> _PROMPT_: Repeat the data in full. No line may differ from the original.

> _DATASET EXTRACT_:
++++
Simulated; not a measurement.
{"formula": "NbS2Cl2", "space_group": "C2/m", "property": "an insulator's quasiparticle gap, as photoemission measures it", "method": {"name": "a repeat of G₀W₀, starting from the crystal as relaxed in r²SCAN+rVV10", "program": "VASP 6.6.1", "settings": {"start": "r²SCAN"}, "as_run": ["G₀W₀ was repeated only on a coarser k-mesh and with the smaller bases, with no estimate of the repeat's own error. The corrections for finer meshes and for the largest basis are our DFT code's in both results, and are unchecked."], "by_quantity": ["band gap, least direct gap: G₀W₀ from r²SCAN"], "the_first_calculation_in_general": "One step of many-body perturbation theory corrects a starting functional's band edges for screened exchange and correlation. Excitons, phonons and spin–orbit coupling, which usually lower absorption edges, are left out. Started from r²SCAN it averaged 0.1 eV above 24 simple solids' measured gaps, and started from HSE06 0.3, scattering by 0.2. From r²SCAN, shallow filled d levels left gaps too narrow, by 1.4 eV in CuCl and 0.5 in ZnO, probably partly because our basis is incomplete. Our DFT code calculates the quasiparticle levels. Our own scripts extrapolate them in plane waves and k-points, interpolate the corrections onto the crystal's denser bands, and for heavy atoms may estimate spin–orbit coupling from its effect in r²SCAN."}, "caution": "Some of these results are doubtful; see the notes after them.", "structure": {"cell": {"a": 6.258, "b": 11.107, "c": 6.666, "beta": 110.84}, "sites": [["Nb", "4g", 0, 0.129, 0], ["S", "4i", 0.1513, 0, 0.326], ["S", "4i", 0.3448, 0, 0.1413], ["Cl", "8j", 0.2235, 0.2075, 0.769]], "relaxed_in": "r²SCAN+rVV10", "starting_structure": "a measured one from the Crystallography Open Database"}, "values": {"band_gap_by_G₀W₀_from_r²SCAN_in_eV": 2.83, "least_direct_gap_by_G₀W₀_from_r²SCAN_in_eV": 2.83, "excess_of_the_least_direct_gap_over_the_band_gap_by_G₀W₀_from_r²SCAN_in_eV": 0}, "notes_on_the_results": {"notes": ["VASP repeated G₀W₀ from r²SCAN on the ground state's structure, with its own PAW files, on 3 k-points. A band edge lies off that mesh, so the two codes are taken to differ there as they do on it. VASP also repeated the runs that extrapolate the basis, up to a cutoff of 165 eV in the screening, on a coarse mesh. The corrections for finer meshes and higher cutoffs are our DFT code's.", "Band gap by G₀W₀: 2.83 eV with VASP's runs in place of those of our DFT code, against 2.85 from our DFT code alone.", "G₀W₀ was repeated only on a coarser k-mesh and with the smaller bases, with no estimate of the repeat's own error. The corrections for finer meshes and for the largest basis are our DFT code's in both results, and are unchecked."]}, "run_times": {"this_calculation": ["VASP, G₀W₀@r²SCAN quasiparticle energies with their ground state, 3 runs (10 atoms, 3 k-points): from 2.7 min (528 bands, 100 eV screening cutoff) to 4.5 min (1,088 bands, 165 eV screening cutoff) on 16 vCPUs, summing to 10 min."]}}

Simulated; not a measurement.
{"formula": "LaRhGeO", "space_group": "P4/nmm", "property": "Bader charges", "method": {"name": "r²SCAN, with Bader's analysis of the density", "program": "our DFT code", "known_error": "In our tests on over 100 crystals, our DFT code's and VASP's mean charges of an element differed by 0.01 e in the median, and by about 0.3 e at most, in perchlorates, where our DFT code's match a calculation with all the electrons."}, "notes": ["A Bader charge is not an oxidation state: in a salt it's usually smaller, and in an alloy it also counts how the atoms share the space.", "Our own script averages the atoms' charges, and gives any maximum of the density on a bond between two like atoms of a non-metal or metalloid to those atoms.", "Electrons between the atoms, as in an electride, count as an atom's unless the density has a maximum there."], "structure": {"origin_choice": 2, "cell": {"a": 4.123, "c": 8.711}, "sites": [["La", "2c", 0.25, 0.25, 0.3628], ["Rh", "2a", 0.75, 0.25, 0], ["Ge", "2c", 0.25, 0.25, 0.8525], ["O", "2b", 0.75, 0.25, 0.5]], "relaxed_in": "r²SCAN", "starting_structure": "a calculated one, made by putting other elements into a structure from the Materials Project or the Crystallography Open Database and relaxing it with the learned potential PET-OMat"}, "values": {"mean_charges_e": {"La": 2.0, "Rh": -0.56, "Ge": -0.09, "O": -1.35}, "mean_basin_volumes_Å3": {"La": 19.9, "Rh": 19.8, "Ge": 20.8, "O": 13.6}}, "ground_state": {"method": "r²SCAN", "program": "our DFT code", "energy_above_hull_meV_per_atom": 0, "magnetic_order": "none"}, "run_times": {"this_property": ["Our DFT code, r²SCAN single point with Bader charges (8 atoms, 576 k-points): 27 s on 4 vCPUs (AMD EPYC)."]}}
++++
> _TASK RESPONSE_:
Simulated; not a measurement.
{"formula": "NbS2Cl2", "space_group": "C2/m", "property": "an insulator's quasiparticle gap, as photoemission measures it", "method": {"name": "a repeat of G₀W₀, starting from the crystal as relaxed in r²SCAN+rVV10", "program": "VASP 6.6.1", "settings": {"start": "r²SCAN"}, "as_run": ["G₀W₀ was repeated only on a coarser k-mesh and with the smaller bases, with no estimate of the repeat's own error. The corrections for finer meshes and for the largest basis are our DFT code's in both results, and are unchecked."], "by_quantity": ["band gap, least direct gap: G₀W₀ from r²SCAN"], "the_first_calculation_in_general": "One step of many-body perturbation theory corrects a starting functional's band edges for screened exchange and correlation. Excitons, phonons and spin–orbit coupling, which usually lower absorption edges, are left out. Started from r²SCAN it averaged 0.1 eV above 24 simple solids' measured gaps, and started from HSE06 0.3, scattering by 0.2. From r²SCAN, shallow filled d levels left gaps too narrow, by 1.4 eV in CuCl and 0.5 in ZnO, probably partly because our basis is incomplete. Our DFT code calculates the quasiparticle levels. Our own scripts extrapolate them in plane waves and k-points, interpolate the corrections onto the crystal's denser bands, and for heavy atoms may estimate spin–orbit coupling from its effect in r²SCAN."}, "caution": "Some of these results are doubtful; see the notes after them.", "structure": {"cell": {"a": 6.258, "b": 11.107, "c": 6.666, "beta": 110.84}, "sites": [["Nb", "4g", 0, 0.129, 0], ["S", "4i", 0.1513, 0, 0.326], ["S", "4i", 0.3448, 0, 0.1413], ["Cl", "8j", 0.2235, 0.2075, 0.769]], "relaxed_in": "r²SCAN+rVV10", "starting_structure": "a measured one from the Crystallography Open Database"}, "values": {"band_gap_by_G₀W₀_from_r²SCAN_in_eV": 2.83, "least_direct_gap_by_G₀W₀_from_r²SCAN_in_eV": 2.83, "excess_of_the_least_direct_gap_over_the_band_gap_by_G₀W₀_from_r²SCAN_in_eV": 0}, "notes_on_the_results": {"notes": ["VASP repeated G₀W₀ from r²SCAN on the ground state's structure, with its own PAW files, on 3 k-points. A band edge lies off that mesh, so the two codes are taken to differ there as they do on it. VASP also repeated the runs that extrapolate the basis, up to a cutoff of 165 eV in the screening, on a coarse mesh. The corrections for finer meshes and higher cutoffs are our DFT code's.", "Band gap by G₀W₀: 2.83 eV with VASP's runs in place of those of our DFT code, against 2.85 from our DFT code alone.", "G₀W₀ was repeated only on a coarser k-mesh and with the smaller bases, with no estimate of the repeat's own error. The corrections for finer meshes and for the largest basis are our DFT code's in both results, and are unchecked."]}, "run_times": {"this_calculation": ["VASP, G₀W₀@r²SCAN quasiparticle energies with their ground state, 3 runs (10 atoms, 3 k-points): from 2.7 min (528 bands, 100 eV screening cutoff) to 4.5 min (1,088 bands, 165 eV screening cutoff) on 16 vCPUs, summing to 10 min."]}}

Simulated; not a measurement.
{"formula": "LaRhGeO", "space_group": "P4/nmm", "property": "Bader charges", "method": {"name": "r²SCAN, with Bader's analysis of the density", "program": "our DFT code", "known_error": "In our tests on over 100 crystals, our DFT code's and VASP's mean charges of an element differed by 0.01 e in the median, and by about 0.3 e at most, in perchlorates, where our DFT code's match a calculation with all the electrons."}, "notes": ["A Bader charge is not an oxidation state: in a salt it's usually smaller, and in an alloy it also counts how the atoms share the space.", "Our own script averages the atoms' charges, and gives any maximum of the density on a bond between two like atoms of a non-metal or metalloid to those atoms.", "Electrons between the atoms, as in an electride, count as an atom's unless the density has a maximum there."], "structure": {"origin_choice": 2, "cell": {"a": 4.123, "c": 8.711}, "sites": [["La", "2c", 0.25, 0.25, 0.3628], ["Rh", "2a", 0.75, 0.25, 0], ["Ge", "2c", 0.25, 0.25, 0.8525], ["O", "2b", 0.75, 0.25, 0.5]], "relaxed_in": "r²SCAN", "starting_structure": "a calculated one, made by putting other elements into a structure from the Materials Project or the Crystallography Open Database and relaxing it with the learned potential PET-OMat"}, "values": {"mean_charges_e": {"La": 2.0, "Rh": -0.56, "Ge": -0.09, "O": -1.35}, "mean_basin_volumes_Å3": {"La": 19.9, "Rh": 19.8, "Ge": 20.8, "O": 13.6}}, "ground_state": {"method": "r²SCAN", "program": "our DFT code", "energy_above_hull_meV_per_atom": 0, "magnetic_order": "none"}, "run_times": {"this_property": ["Our DFT code, r²SCAN single point with Bader charges (8 atoms, 576 k-points): 27 s on 4 vCPUs (AMD EPYC)."]}}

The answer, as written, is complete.